Private Eye have always satirised the Prime Minister of the day. I have been reading Private Eye since the late 1970s and so remember "Dear Bill" (the letters allegedly written by Dennis Thatcher to Bill Deedes, "The Secret Diary of John Major (aged 47¾)" (the alleged diary of John Major) and "St. Albion Parish News" (the parish newspaper writings of Tony Blair and his team). All very funny but surpassed in terms of believability by "Prime Ministerial Decree" - a weekly "alleged" mock Stalinist decree by the "supreme leader" (Gordon Brown). The dictator hails the "Age of Change" and often attempts to revise history, making harsh attacks on the "discredited regime" of "former Comrade Blair". The current issue's entry is spectacular "Let us remember the immortal words of wisdom enshrined in the Little Brown Book: “When is a Constitution not a Constitution? It is when the Supreme Leader has decreed it to be so, in accordance with the wishes of the People which only he can know... Since I have now been chosen unanimously to express the will of the entire British people, such exercises in pseudo-democratic populism are mere futile charades unworthy of the age of change."

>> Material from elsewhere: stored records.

Relaxed point defects in Ba3CaSn2O6 (P-3m1)

Each is one defect in a periodic cell, named by the atoms that it adds and removes. Nearby atoms may have rearranged, and its site needn't be the most stable one. Unless it was free, the lattice is the bulk crystal's, which may come from another functional.

Sn in place of one O atom (Ba18Ca6O35Sn13, charge +2), loosely relaxed in r2SCAN:
72
Lattice="9.1741 5.2967 0 0 10.5934 0 0 0 14.1349" pbc="T T T"
Sn 6.074 7.029 0.97
Sn 2.984 12.313 1.025
Sn 9.101 12.322 1.051
O 4.711 5.829 1.954
O 2.675 3.404 2.108
O 7.637 6.412 2.136
O 1.602 6.495 2.05
O 5.73 8.661 2.142
O 4.617 11.723 2.129
O 7.836 11.187 2.208
O 1.664 11.271 2.184
O 8.852 14.026 2.167
Ba 9.134 8.732 2.504
Ba 6.104 13.984 2.541
Ba 2.962 8.821 2.578
Ca 2.881 5.221 3.43
Ca 9.094 5.292 3.529
Ca 6.019 10.515 3.458
Ba 5.689 6.562 4.184
Ba 3.153 12.224 4.396
Ba 9.169 12.453 4.436
O 0.996 4.686 4.636
O 4.45 4.14 4.861
O 7.406 4.548 4.911
O 3.138 7.117 4.859
O 4.39 9.89 4.915
O 6.336 12.337 4.919
O 1.456 9.594 4.962
O 0 1.982 5.143
Sn 7.552 8.526 5.802
Sn 3.046 8.833 5.993
Sn 6.055 14.066 5.975
Sn 0.981 3.551 6.278
Ba 0.031 10.53 7.137
Ba 3.322 5.519 7.187
Ba 5.955 10.878 7.314
Sn 3.104 1.829 8.116
Sn 0.03 7.081 8.097
Sn 6.257 7.206 8.156
O 3.16 3.562 9.15
O 1.589 1.035 9.194
O 4.802 6.244 9.161
O 1.558 6.27 9.156
O 7.719 6.379 9.202
O 0.051 8.8 9.194
O 6.01 8.885 9.181
O 4.548 11.623 9.348
O 7.744 11.557 9.255
Ba 6.116 3.532 9.743
Ba 0.066 3.57 9.702
Ba 3.075 8.891 9.735
Ca 0.039 0.042 10.608
Ca 3.098 5.332 10.599
Ca 6.147 10.634 10.675
Ba 3.068 1.822 11.507
Ba 0.041 7.122 11.488
Ba 6.174 7.121 11.519
O 1.444 4.416 11.91
O 0.057 1.828 12.018
O 4.625 4.327 11.975
O 7.565 4.452 11.955
O 3.099 7.151 11.961
O 7.67 9.582 11.983
O 1.579 9.656 11.984
O 4.531 9.713 12.019
O 6.205 12.436 12.048
Sn 0.022 3.543 13.084
Sn 6.135 3.566 13.105
Sn 3.062 8.831 13.104
Ba 3.011 5.282 14.058
Ba 6.104 10.572 14.096
Ba 9.155 15.869 14.1

Sn in place of one Ba atom (Ba17Ca6O36Sn13, charge +2), loosely relaxed in r2SCAN:
72
Lattice="9.1741 5.2967 0 0 10.5934 0 0 0 14.1349" pbc="T T T"
Ba 3.043 5.222 0.032
Sn 6.034 7.026 1.001
Sn 3.089 12.325 1.024
Sn 0.007 6.914 1.144
O 1.727 6.606 2.117
O 7.807 6.703 2.064
O 6.169 8.779 2.119
O 1.846 11.067 2.051
O 4.752 11.667 2.074
O 3.112 3.425 2.156
O 8.708 13.899 2.218
O 4.797 6.073 2.264
O 8.194 10.726 2.344
Ba 5.953 3.566 2.643
Sn 8.26 8.685 2.633
Ba 3.122 8.823 2.627
Ca 0.01 0.033 3.439
Ca 2.885 5.242 3.564
Ca 6.077 10.676 3.596
O 0.44 2.417 3.863
Ba 3.066 12.333 4.345
Ba 0.08 7.17 4.529
Ba 5.834 6.961 4.565
O 7.521 9.157 4.583
O 7.44 4.797 4.938
O 3.157 7.196 4.945
O 4.426 9.896 4.94
O 6.455 12.489 4.89
O 4.488 4.204 4.971
O 1.454 9.695 4.952
O 1.231 4.869 5.213
Sn 0.025 3.359 5.674
Sn 6.143 3.589 6.008
Sn 3.006 8.917 6.046
Ba 3.029 5.328 7.149
Ba 6.06 10.618 7.156
Ba 9.114 15.793 7.234
Sn 3.001 1.747 8.124
Sn 6.079 7.043 8.168
Sn 9.152 12.357 8.171
O 2.682 3.446 9.21
O 7.723 6.482 9.246
O 5.799 8.766 9.214
O 1.711 11.226 9.247
O 7.847 11.174 9.196
O 4.666 11.768 9.175
O 4.78 5.949 9.292
O 1.578 6.468 9.281
O 8.821 14.037 9.285
Ba 6.079 3.525 9.723
Ba 3.042 8.798 9.724
Ba 9.145 8.793 9.734
Ca 6.102 10.574 10.613
Ca 3.019 5.268 10.657
Ca 9.153 15.869 10.669
Ba 3.034 1.751 11.53
Ba 6.083 7.03 11.532
Ba 9.161 12.324 11.567
O 4.473 4.075 12.008
O 7.416 4.641 12.046
O 3.35 7.097 12.033
O 4.364 9.924 12.007
O 6.417 12.411 12.011
O 0.289 1.795 12.113
O 1.287 4.604 12.139
O 1.424 9.363 12.066
O 7.537 9.375 12.069
Sn 3.081 8.789 13.122
Sn 6.095 14.111 13.103
Sn 9.132 8.78 13.189
Ba 6.076 10.607 14.038
Ba 0.056 10.518 14.113

Sn in place of one Ba atom (Ba17Ca6O36Sn13, charge +1, atomic moments summing to 0.8 μB), loosely relaxed in r2SCAN:
72
Lattice="9.1741 5.2967 0 0 10.5934 0 0 0 14.1349" pbc="T T T"
Ba 3.022 5.249 0.046
Ba 0.031 10.56 0.009
Sn 6.087 7.036 1.038
Sn 3.064 12.332 1.031
Sn 9.15 12.262 1.121
O 4.727 11.67 2.046
O 1.689 6.605 2.132
O 1.821 11.1 2.089
O 3.101 3.432 2.157
O 4.778 6.064 2.228
O 7.761 6.591 2.15
O 6.178 8.762 2.171
O 8.727 13.98 2.156
O 7.996 10.994 2.283
Ba 5.978 3.544 2.631
Ba 3.116 8.819 2.636
Sn 8.402 8.703 2.672
Ca 2.923 5.259 3.549
Ca 9.163 15.877 3.489
Ca 6.056 10.671 3.572
O 0.329 2.127 4.324
Ba 3.011 1.761 4.363
Ba 5.947 6.966 4.519
Ba 0.022 7.094 4.476
O 7.577 9.273 4.619
O 3.263 7.158 4.942
O 1.431 9.538 4.949
O 4.394 9.923 4.95
O 6.442 12.462 4.921
O 4.491 4.177 4.955
O 7.423 4.73 4.979
O 1.288 4.799 5.162
Sn 9.153 8.736 5.835
Sn 6.112 3.552 6.034
Sn 3.023 8.867 6.036
Ba 3.055 5.317 7.119
Ba 6.066 10.615 7.127
Ba 9.132 15.826 7.173
Sn 2.999 1.754 8.111
Sn 9.156 12.354 8.149
Sn 6.09 7.052 8.154
O 2.684 3.447 9.207
O 7.733 6.486 9.229
O 5.782 8.77 9.206
O 1.725 11.211 9.232
O 7.846 11.199 9.197
O 4.668 11.779 9.159
O 8.814 14.056 9.231
O 4.798 5.944 9.275
O 1.597 6.489 9.254
Ba 6.077 3.525 9.712
Ba 3.042 8.803 9.726
Ba 9.138 8.806 9.685
Ca 3.033 5.276 10.639
Ca 6.098 10.587 10.61
Ca 9.157 15.869 10.652
Ba 6.095 7.036 11.525
Ba 3.048 12.343 11.516
Ba 9.172 12.34 11.546
O 0.318 1.808 12.042
O 4.47 4.067 12.006
O 7.409 4.649 12.033
O 3.376 7.104 12.03
O 7.535 9.37 12.009
O 4.363 9.941 12.007
O 6.437 12.416 12.012
O 1.288 4.627 12.064
O 1.416 9.367 12.058
Sn 6.097 3.52 13.104
Sn 3.077 8.801 13.108
Sn 9.145 8.793 13.129
Ba 6.131 10.602 14.087

Sn in place of one Ca atom (Ba18Ca5O36Sn13, charge +2), loosely relaxed in r2SCAN:
72
Lattice="9.1741 5.2967 0 0 10.5934 0 0 0 14.1349" pbc="T T T"
Sn 6.212 7.004 1.093
Sn 0 7.174 1.094
Sn 2.957 12.299 1.096
O 2.983 3.423 2.162
O 4.715 6.168 2.163
O 1.482 6.302 2.158
O 6.183 8.72 2.159
O 4.47 11.48 2.159
O 7.712 11.574 2.163
O 7.713 6.15 2.31
O 1.478 11.427 2.324
O 9.172 14.193 2.315
Ba 3.091 8.798 2.599
Ba 9.164 8.875 2.615
Ba 6.074 14.094 2.603
Ca 3.058 5.293 3.535
Ca 6.119 10.589 3.534
Sn 9.172 15.886 3.535
Ba 0.002 7.007 4.454
Ba 6.078 7.08 4.46
Ba 3.101 12.374 4.464
O 7.703 15.034 4.746
O 9.166 6.988 4.753
O 1.463 9.736 4.758
O 1.469 4.303 4.909
O 4.717 4.424 4.909
O 2.986 7.164 4.909
O 7.698 9.593 4.916
O 4.459 9.712 4.902
O 6.167 12.462 4.909
Sn 0.001 3.412 5.975
Sn 2.961 8.881 5.975
Sn 6.215 14.178 5.976
Ba 3.062 5.289 7.102
Ba 6.117 10.591 7.102
Ba 9.17 5.299 7.179
Sn 0 7.057 8.103
Sn 6.115 7.06 8.101
Sn 3.058 12.357 8.1
O 3.066 3.462 9.204
O 1.477 6.207 9.197
O 4.648 6.203 9.205
O 7.59 6.209 9.205
O 0.006 8.757 9.212
O 6.123 8.759 9.205
O 1.591 11.499 9.211
O 4.535 11.505 9.195
O 7.707 11.498 9.207
Ba 6.106 3.53 9.704
Ba 3.057 8.827 9.715
Ba 9.17 8.825 9.708
Ca 3.059 5.294 10.602
Ca -0.001 10.592 10.602
Ca 6.114 10.59 10.601
Ba 0.006 7.057 11.503
Ba 6.116 7.06 11.498
Ba 3.063 12.354 11.496
O 1.468 4.387 11.998
O 4.637 4.378 12.008
O 7.58 4.383 11.99
O 3.052 7.125 12
O 9.166 7.127 11.992
O 1.581 9.675 11.999
O 4.526 9.684 12
O 7.695 9.678 12.006
O 6.107 12.423 11.999
Sn 3.058 8.825 13.101
Sn 9.173 8.828 13.099
Sn 6.114 14.122 13.103
Ba 0.002 10.586 14.023
Ba 3.056 5.297 14.102
Ba 6.114 10.592 14.103

Sn in place of one Ca atom (Ba18Ca5O36Sn13, charge +1, atomic moments summing to 0.5 μB), loosely relaxed in r2SCAN:
72
Lattice="9.1741 5.2967 0 0 10.5934 0 0 0 14.1349" pbc="T T T"
Sn 2.981 1.721 1.068
Sn 6.184 7.018 1.071
Sn 9.172 12.443 1.071
O 2.978 3.426 2.162
O 4.718 6.156 2.17
O 1.489 6.306 2.156
O 6.186 8.722 2.165
O 4.468 11.472 2.159
O 7.707 11.572 2.166
O 7.7 6.16 2.272
O 1.491 11.434 2.286
O 9.167 14.177 2.281
Ba 3.079 8.806 2.606
Ba 9.165 8.866 2.625
Ba 6.081 14.1 2.607
Ca 3.055 5.291 3.534
Sn -0.001 10.59 3.534
Ca 6.118 10.59 3.535
Ba 0.006 7.015 4.447
Ba 6.093 7.074 4.458
Ba 3.092 12.374 4.457
O 9.172 7.003 4.788
O 1.476 9.729 4.796
O 7.689 15.03 4.782
O 1.473 4.302 4.908
O 4.715 4.428 4.909
O 2.98 7.161 4.903
O 7.69 9.587 4.916
O 4.456 9.722 4.896
O 6.178 12.459 4.906
Sn 0.001 3.44 6
Sn 2.989 8.865 5.998
Sn 6.192 14.164 6.002
Ba 3.06 5.289 7.09
Ba 9.171 5.296 7.149
Ba 6.117 10.59 7.091
Sn 3.061 1.767 8.096
Sn 6.114 7.061 8.097
Sn 9.172 12.351 8.099
O 3.057 3.461 9.212
O 1.483 6.215 9.197
O 4.655 6.196 9.209
O 7.593 6.21 9.204
O 0.011 8.754 9.214
O 6.128 8.757 9.21
O 1.598 11.497 9.215
O 4.532 11.498 9.198
O 7.705 11.502 9.211
Ba 6.113 3.537 9.713
Ba 3.051 8.828 9.72
Ba 9.163 8.822 9.714
Ca 3.058 5.294 10.602
Ca -0.001 10.59 10.602
Ca 6.115 10.592 10.602
Ba 0.009 7.064 11.491
Ba 6.12 7.056 11.488
Ba 3.061 12.347 11.493
O 1.469 4.383 11.991
O 4.64 4.385 12.006
O 7.574 4.389 11.989
O 3.046 7.127 11.995
O 9.163 7.13 11.989
O 1.579 9.674 12
O 4.52 9.69 11.995
O 7.689 9.67 12.006
O 6.116 12.423 11.993
Sn 0.001 3.534 13.103
Sn 3.06 8.824 13.106
Sn 6.112 14.119 13.108
Ba 3.058 5.294 14.113
Ba 6.114 10.594 14.114
Ba 9.173 15.884 14.054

Satire works best when it is believable and this is oh so believable. This issue includes the denunciation of the "Blairite Running Dog Gang of Four" ("the hated, corpulent aristocrat, the self-styled 'Lord Falconer', "the snivelling lickspittle Byers", the "one-time Trotskyite renegade Milburn" and the "obese former Party functionary Clarke". This is a required read.